MOUNT COOK :: After Tekapo we headed to Mount Cook for a night. Mount Cook is New Zealand's highest mountain and it's surrounded by the Tasman Glacier Lake. We did three walks in the area and it was really beautiful. The first two walks were super easy and quick - the Blue Lakes and Tasman Glacier View walks - but had great views. The best walk though is undoubtedly the Hooker Valley Track. It's a three hour return walk and pretty easy and it's where I got that perfect insta shot after some convincing (thanks Liam). A top tip would be to do it either early in the morning or in the evening before sunset because it's super busy and the water looks incredible in the light when the sun is setting.
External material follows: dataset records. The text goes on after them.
Calculated properties

rev-vdW-DF2 with HSE06 band edges predicts that P replacing F (P_F) in CaF2 (Fm-3m) (Δμi = 0 for all elements, relative to the elemental phases) (remark: not checked against measurements) has a formation energy with Fermi level in mid gap of 9.91 eV and a most stable charge with Fermi level in mid gap of 1 e. HSE06 gives interstitial C (C_i) in beta-Ga2O3 (Δμi = 0 for all elements, relative to the elemental phases) (remark: a lower state may be missing; not checked against measurements) a formation energy with Fermi level in mid gap of 2.58 eV, a most stable charge with Fermi level in mid gap of 4 e, a formation energy with Fermi level at valence band top (charge +4) of -5.87 eV, a formation energy with Fermi level at valence band top (charge +2) of -1.37 eV and a formation energy with Fermi level at valence band top (charge 0) of 5.46 eV. HSE06 predicts that interstitial Pt (Pt_i) in sinoite (Si2ON2) (Δμi = 0 for all elements, relative to the elemental phases) (remark: a lower state may be missing; a hybrid suits this metal reservoir poorly; not checked against measurements) has a formation energy with Fermi level in mid gap of 4.30 eV, a most stable charge with Fermi level in mid gap of 0.00 e, a formation energy with Fermi level at valence band top (charge +2) of 0.40 eV, a formation energy with Fermi level at valence band top (charge +1) of 1.77 eV, a formation energy with Fermi level at valence band top (charge 0) of 4.30 eV and a formation energy with Fermi level at valence band top (charge -2) of 13.29 eV. r²SCAN with HSE06 band edges predicts that Y replacing Si (Y_Si) in 3C-SiC (Δμi = 0 for all elements, relative to the elemental phases) (remark: not converged with the cell's size; not checked against measurements) has a formation energy with Fermi level in mid gap of 4.46 eV and a most stable charge with Fermi level in mid gap of 0.00 e. HSE06 gives B replacing Al (B_Al) in zinc blende AlP (Δμi = 0 for all elements, relative to the elemental phases) (remark: not checked against measurements) a formation energy with Fermi level in mid gap of 2.04 eV, a most stable charge with Fermi level in mid gap of 0.00 e and a formation energy with Fermi level at valence band top (charge 0) of 2.04 eV. HSE06 predicts that C on As's site in zinc-blende GaAs (F-43m) (with the pure elements as reservoirs) (remark: not checked against measurements) has a formation energy with Fermi level in mid gap of 2.53 eV, a most stable charge with Fermi level in mid gap of -1 e and a formation energy with Fermi level at valence band top (charge -1) of 3.21 eV. r²SCAN+rVV10 with HSE06 band edges predicts that interstitial B (B_i) in 2H-WSe2 (P6_3/mmc) (Δμi = 0 for all elements, relative to the elemental phases) (remark: a lower state may be missing; not checked against measurements) has a formation energy with Fermi level in mid gap of 3.05 eV and a most stable charge with Fermi level in mid gap of 0.00 e. rev-vdW-DF2 with HSE06 band edges gives Fe replacing Cu (Fe_Cu) in Cu2O (Pn-3m) (Δμi = 0 for all elements, relative to the elemental phases) (remark: not checked against measurements) a formation energy with Fermi level in mid gap of 0.59 eV and a most stable charge with Fermi level in mid gap of 0.00 e. rev-vdW-DF2 with HSE06 band edges predicts that Br replacing N (Br_N) in beta-Si3N4 (at the 2c position, 3 × Si at ⟨d⟩ = 1.73 Å, Δμ = 0 for every species exchanged, relative to its elemental phase) (remark: not converged with the cell's size; not checked against measurements) has a formation energy with Fermi level in mid gap of 7.20 eV and a most stable charge with Fermi level in mid gap of 0.00 e. r²SCAN with HSE06 band edges gives vanadium (V, which isn't a vacancy) on Ti's site in anatase TiO2 (I41/amd) (with the pure elements as reservoirs) (remark: not checked against measurements) a formation energy with Fermi level in mid gap of 1.71 eV and a most stable charge with Fermi level in mid gap of 1 e. HSE06 gives interstitial Au in zinc-blende InAs (F-43m) (with the pure elements as reservoirs) (remark: a lower state may be missing; not checked against measurements) a formation energy with Fermi level in mid gap of 1.24 eV, a most stable charge with Fermi level in mid gap of 1 e and a formation energy with Fermi level at valence band top (charge +1) of 1.03 eV. HSE06 gives F replacing Ge (F_Ge) in GeSi3 (P-4m2) (chemically ordered alloy, elemental reservoirs (Δμi = 0 for all species)) (remark: not checked against measurements) a formation energy with Fermi level in mid gap of -0.01 eV, a most stable charge with Fermi level in mid gap of 0.00 e, a formation energy with Fermi level at valence band top (charge +1) of -0.30 eV, a formation energy with Fermi level at valence band top (charge 0) of -0.01 eV and a formation energy with Fermi level at valence band top (charge -1) of 0.81 eV.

| formula | space group | theory | remark | result | experiment |
|---|---|---|---|---|---|
| Be2Fe10Sc5Y | Imm2 | DFT-r2SCAN | the magnetic order is undecided | largest atomic moment 2.49 μB; magnetisation 0.73 T; size of the spin polarisation at Fermi level 36 %; lead of parallel spins over the best other order 4 meV per magnetic atom | - |
| Ni2FeF7 | C2221 | r²SCAN+U | - | largest atomic moment 4.04 μB; magnetisation 0.00 T; lead of parallel spins over the best other order -51 meV per magnetic atom | - |
| CdFe2SnO6 | Pbcm | r²SCAN+U | - | largest atomic moment 3.91 μB; magnetisation 0.00 T; lead of parallel spins over the best other order -193 meV per magnetic atom | - |
| CrFeCuAgO4 | Pmc21 | r²SCAN+U | - | largest atomic moment 3.98 μB; magnetisation 0.00 T; lead of parallel spins over the best other order -22 meV per magnetic atom | - |
| CrCa3O4 | Pmmm | DFT-HSE06 | - | largest atomic moment 2.65 μB; magnetisation 0.00 T; lead of parallel spins over the best other order -327 meV per magnetic atom | - |
| Fe3LaSr2O9 | P-3c1 | r²SCAN+U | - | largest atomic moment 3.72 μB; magnetisation 0.00 T; lead of parallel spins over the best other order -15 meV per magnetic atom | ordered moment 2.53 μB (for Fe, 5 K, neutron powder diffraction) |
| MnSrN2 | I-42d | DFT-r2SCAN | - | largest atomic moment 2.50 μB; magnetisation 0.62 T; size of the spin polarisation at Fermi level 100 %; lead of parallel spins over the best other order 10 meV per magnetic atom | - |
| VNiF4 | Pmna | r²SCAN+U | the magnetic order is undecided | largest atomic moment 1.57 μB; magnetisation 0.13 T; lead of parallel spins over the best other order -13 meV per magnetic atom | - |
| VSb2Se7 | P-1 | HSE06+D3 | - | largest atomic moment 1.29 μB; magnetisation 0.00 T | - |
| Rh2Co | Pnma | DFT-r2SCAN | - | largest atomic moment 2.23 μB; magnetisation 0.97 T; size of the spin polarisation at Fermi level 23 %; lead of parallel spins over the best other order 38 meV per magnetic atom | - |
| NiO2 | Pa-3 | r²SCAN+U | - | largest atomic moment 1.66 μB; magnetisation 0.00 T; lead of parallel spins over the best other order -16.1 meV per magnetic atom | - |
| Ni7B | P63/mmc | DFT-r2SCAN | the magnetic order is undecided | largest atomic moment 0.86 μB; magnetisation 0.00 T; size of the spin polarisation at Fermi level 0.00 %; lead of parallel spins over the best other order -1 meV per magnetic atom | - |
| lithiated spinel lithium manganese(III) oxide | - | r²SCAN+U | - | largest atomic moment 3.30 μB; magnetisation 0.00 T; lead of parallel spins over the best other order -57 meV per magnetic atom | LiMnO2 (Pmmn): ordered moment 3.69 μB (for Mn, 11 K, neutron powder diffraction) |
| ZnMn2SiS5 | P21 | r²SCAN+rVV10 | - | largest atomic moment 4.12 μB; magnetisation 0.00 T; lead of parallel spins over the best other order -90 meV per magnetic atom | - |
| Cu2BaO3 | P41212 | r²SCAN+U | - | largest atomic moment 0.61 μB; magnetisation 0.00 T; lead of parallel spins over the best other order -49.3 meV per magnetic atom | - |
| TiZrF6 | Fm-3m | r²SCANh | - | largest atomic moment 1.37 μB; magnetisation 0.00 T; lead of parallel spins over the best other order -3 meV per magnetic atom | - |
| CrTiO4 | Cc | r²SCAN+U | - | largest atomic moment 1.88 μB; magnetisation 0.39 T; lead of parallel spins over the best other order 25 meV per magnetic atom | - |
| PtMn3H | P-4m2 | DFT-r2SCAN | - | largest atomic moment 3.42 μB; magnetisation 0.00 T; size of the spin polarisation at Fermi level 0.00 %; lead of parallel spins over the best other order -250 meV per magnetic atom | - |
| WTi2Al3La4Ba2O18 | P-3 | DFT-HSE06 | - | largest atomic moment 1.16 μB; magnetisation 0.10 T | - |
| RuNaO3 | R-3 | DFT-HSE06 | - | largest atomic moment 1.55 μB; magnetisation 0.00 T; lead of parallel spins over the best other order -135 meV per magnetic atom | - |
| Sn2InCo | P4/nmm | DFT-r2SCAN | the magnetic order is undecided | largest atomic moment 0.44 μB; magnetisation 0.00 T; size of the spin polarisation at Fermi level 0.00 %; lead of parallel spins over the best other order -2 meV per magnetic atom | - |
| Ni5Ca6LiN6 | P2/m | DFT-PBEsol | - | largest atomic moment 0.57 μB; magnetisation 0.00 T; size of the spin polarisation at Fermi level 0.00 %; lead of parallel spins over the best other order -5 meV per magnetic atom | - |
| Ni3Mo8N12 | P312 | DFT-r2SCAN | the magnetic order is undecided | largest atomic moment 1.30 μB; magnetisation 0.05 T; size of the spin polarisation at Fermi level 29 %; lead of parallel spins over the best other order -15 meV per magnetic atom | - |
| AgMoO5P | C2/c | r²SCAN+U | - | largest atomic moment 1.14 μB; magnetisation 0.00 T; lead of parallel spins over the best other order -2 meV per magnetic atom | - |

I really enjoyed it and we were lucky with the weather for it as well.

LAKE PUKAKI AND TWIZEL :: The next day we stopped in Lake Pukaki and later a in town called Twizel. It was absolutely boiling that day but we managed some good walks (still so proud of myself for that). If I thought the water at Lake Tekapo was blue the water at Lake Pukaki was something else. It was just stunning and I still can't get over its colour. After a quick walk directly along the lake we did the Pukaki Kettle Hole Track which was a lovely walk giving us more amazing views of Lake Pukaki. We then had some lunch and headed to a town called Twizel and did their 9km 'Twizel Walkway' walk. It's quite a nice walk but didn't compare to the Hooker Valley Track from the day before. We had a great day though nonetheless!

BENDIGO AND CROMWELL :: On the day we were heading to this housesitting job we sort of had some time to kill with nothing that was abundantly clear to us to do. But after some good googling (again, thanks Liam) we found a couple of places which would pretty much be on our way to Dunedin anyway. The first was Bendigo which is on the Dunstan Mountains and is a bit of a ghost town - it used to be a mining town and there are lots of ruins from when it was in use but now no one at all lives there and it's an area of conservation. It's pretty cool to see and had some amazing views although, again it was boiling and I felt slightly like I was dying. After exploring that we headed to a little town called Cromwell and did one of my favourite activities: wine tasting. We stopped at Misha's Vineyard and for $10 each (about £5) you get to try five different wines each. The staff there were lovely and I couldn't get over how cheap it actually worked out. The wine was great (I can't pretend to know a lot about wines except for being able to comment on whether I like them or not) and I ended up drinking the majority of ten wine tastings because Liam was driving and so didn't want to have too much wine. Of course I left a little tipsy and proceeded to have a nap when we got back in the car to head to Dunedin... we definitely need to do a couple more before we leave New Zealand.

And since then we've been staying in Dunedin to do our housesitting job. When you're reading this we'll have left that and are heading to Te Anau, Milford Sounds, Queenstown, Wanaka and more, I'm so excited! I'm actually quite looking forward to getting back in the van. It's so perfect for the way we're travelling, the bed's comfy and the diet of rice and beans actually isn't all that bad. I hope you've enjoyed the first couple of these travel posts, I'll try to be back with more sooner rather than later but we'll see how that goes. I hope you all have a great weekend!